- Monday, February 12, 2018

Nobody likes to get his picture took. Vanity, thy name is woman. (Shakespeare’s observation was actually written as “frailty,” but good luck with correcting it now.) Vanity is a curse not restricted to the ladies. You need look no further than the White House for proof of that.

The National Portrait Gallery unveiled portraits of both former President Obama and his first lady Monday, and the reaction was, ummm, mixed. Mr. Obama seemed to like his, the first lady not so much, though she recovered from her first look at it and said more or less nice things later.

When a sheet was dropped covering the painting by Amy Sherald, a Baltimore painting known for “incorporating social justice” in her work, however that might be done, Mrs. Obama looked startled. She quickly recovered and beamed a few lady-like beams. “I was a little overwhelmed, to say the least,” she said later. Others thought she looked a little underwhelmed.

The former president, on the other hand, was more enthusiastic about his likeness, painted by Kehinde Wiley. “How about that?” he exclaimed as the covering sheet was dropped. “I tried to negotiate less gray hair and Kehinde’s artistic integrity would not allow him to do what I asked. I tried to negotiate smaller ears. Struck out on that as well.”

Both artists are black, though neither is the first black artist to officially portray a president. Simmie Knox was the first, painting the official version of Bill Clinton. Nor is Mr. Obama the first president whose features were negotiated, or attempted to be negotiated. Jackie Kennedy persuaded Aaron Shikler to change his posthumous likeness of John F. Kennedy. She didn’t like the pensive president that Mr. Shikler first showed her in sketches. She wanted “a different image from the way everybody else makes him look. I’m tired of that image.” She liked the later version, which she regarded as “somber” but not “pensive.”

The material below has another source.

DFT results

ωB97X-D3(BJ) predicts that gaseous B(CH2tBu)Cl2 (name: dichloro(neopentyl)borane) has an E_ZPE of 4.299 eV. LAK with a full core hole on r2SCAN geometries predicts that an O atom (neighbours Ga at 1.84 Å (which has 3 O), Zn at 1.95 Å (4 O), In at 2.16 Å (6 O); 3.06 Å from the defect) at an O vacancy (charge 0; the missing O was bonded to 1 In, 2 Ga and 1 Zn; nearest metals Ga at 1.7 Å, Zn at 1.8 Å, In at 2.4 Å, Ga at 2.5 Å and Ga at 3.4 Å) in reduced-density amorphous InGaZnO4 (ρ = 5.53 g cm⁻³) (remark: such values missed their lab check; a learned potential made the glass) has an O K-edge absorption onset shift relative to the same atom without the defect of -0.40 eV and a defect-induced shift of the same atom's O K-edge absorption centroid of 0.31 eV. harmonic transition-state theory on RPBE//rev-vdW-DF2 predicts that loss of one I atom from adsorbed SiClI3 to the surface, forming SiClI2* and I*, on Si-terminated CoSi2(111) (remark: the reactant is unbound in this method, so this means little) has a base-10 logarithm of the forward reaction rate constant in s⁻¹ at 200 °C of 7.9, a base-10 logarithm of the forward reaction rate constant in s⁻¹ at 300 °C of 8.9 and a base-10 logarithm of the forward reaction rate constant in s⁻¹ at 400 °C of 9.5. RPBE//rev-vdW-DF2 predicts that the reaction H2O* + Cl* → HCl* + OH* on Si-terminated PtSi(011) (axes b < a < c) (remark: a lower minimum lies just before the saddle) has an activation barrier from reactants adsorbed at infinite separation of 0.29 eV. HSE06 on r2SCAN geometries predicts that an In atom (bonded to 5 O; 3.76 Å from the defect) at an O vacancy (charge +2; the missing O was bonded to 1 Ga and 2 Zn; nearest metals Zn at 2.0 Å, Ga at 2.1 Å, Zn at 2.3 Å, In at 3.5 Å and Ga at 3.6 Å) in amorphous 4:2:3 indium-gallium-zinc oxide (remark: such values missed their lab check, which had only other elements; a learned potential made the glass) has a QCC C_Q for In-115 of 279 MHz. transition-state theory with Eckart tunneling on ωB97M-V//ωB97X-D3(BJ) predicts that the ligand-exchange pathway from PtCl2(CO)2 + SiH(CH3)3 to PtHCl(CO)2 + SiCl(CH3)3 in the gas phase (remark: not checked against measurements; a far lower saddle may exist) has a log10(k∞/k_coll) at 100 °C of -17.0, a log10(k∞/k_coll) at 200 °C of -14.6, a log10(k∞/k_coll) at 300 °C of -13.0 and a log10(k∞/k_coll) at 400 °C of -11.9. RPBE on r2SCAN+rVV10 geometries predicts that a single K adatom on freestanding graphene with a trivacancy (V3) (remark: not checked against measurements) has a permeation barrier across the sheet, referenced to the landing site of 4.80 eV. HSE06 on r2SCAN+rVV10 geometries gives (Al,Sc):HfO2, tetragonal P42/nmc, 3.12% Al plus 3.12% Sc cation-site substitution with compensating vacancies on 1.56% of O sites (fully relaxed Hf30AlScO63 supercell, one special quasi-random structure) (remark: not checked against measurements; the tetragonal cell is distorted, and is tetragonal only on average) a HOMO energy relative to the polar Pca2_1 phase, anion-aligned of -0.05 eV and a CBO with respect to the polar Pca21 phase, aligned at the anions of 0.55 eV. r2SCAN+rVV10 gives vacancy-compensated, anion-doped Pca2₁ HfO2 with N on 3.12% of anion sites and 1.56% of O sites empty (stress-free Hf32O61N2 supercell, lowest-barrier unconstrained polarization reversal pathway found in 32 f.u.) a transition-state cell volume normalized per cation site of 33.01 Å^3 and a calculated band gap Eg (at the transition state) of 3.86 eV. transition-state theory on ωB97M-V//r2SCAN+rVV10 predicts that the reaction BuSH → SBu* + H* (by S-H scission, opening one of the surface's Si-Ge bonds; BuSH = butanethiol) on Si0.5Ge0.5(100), with OH on each dimer's Si and H on its Ge, on alternate sides of the row (cell footprint 1.22 nm², gas pressure set to 10 Pa) (remark: r2SCAN+rVV10 missed its lab check on sticking probabilities; one random arrangement of the alloy; the product can fall back, so it assumes a further step that takes 1 s) has a log10 of the net rate per site in s⁻¹ at 150 °C, ignoring competing reactions of -9.7, a log10 of the net rate per site in s⁻¹ at 250 °C, ignoring competing reactions of -8.0, a log10 of the net rate per site in s⁻¹ at 350 °C, ignoring competing reactions of -7.1 and a log10 of the net rate per site in s⁻¹ at 450 °C, ignoring competing reactions of -7.7. HSE06 on r2SCAN geometries predicts that an O atom (bonded to 1 In and 3 Zn; 3.71 Å from the defect) at interstitial H (charge +1; as a hydroxyl; nearest metals Zn at 2.3 Å, Zn at 2.5 Å, Zn at 2.5 Å, In at 2.6 Å and Ga at 2.7 Å) in amorphous 1:1:4 indium-gallium-zinc oxide (remark: such values missed their lab check; a learned potential made the glass) has a C_Q (e²qQ/h) of ¹⁷O of 3.15 MHz. r2SCAN+rVV10 gives the etch step *Hf + *OH + HF(g) + H2O(g) → *Hf-F + H2O(g) + H2O(g) (HF turning OH into H2O, with H2O as the proton's relay) on amorphous HfO2 with 6.7 OH per nm² (1.19 nm² cell) (remark: one patch of a glass that a learned potential made) a new Hf–F bond length in the product of 1.97 Å.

Theodore Roosevelt didn’t like his portrait by the painter Theobold Chartran in 1902. He hated it, and so did his family. They called it “the mewing cat.” Mr. Roosevelt put it in a remote corner of the White House. Then he hired John Singer Sargent to paint a more manly version.

Mr. Sargent followed the president around the White House, making sketches, hoping to find the right setting. With thinning patience on both sides, the president finally told the artist that “you don’t have a clue about what you want.” Mr. Sargent replied that the president didn’t know what an artist needed for a portrait. The president, ascending a staircase, turned and with fierce expression angrily demanded, “Don’t I?”

Mr. Sargent loved the president’s fierce look, and quickly sketched it. That was the face he painted. The president loved it.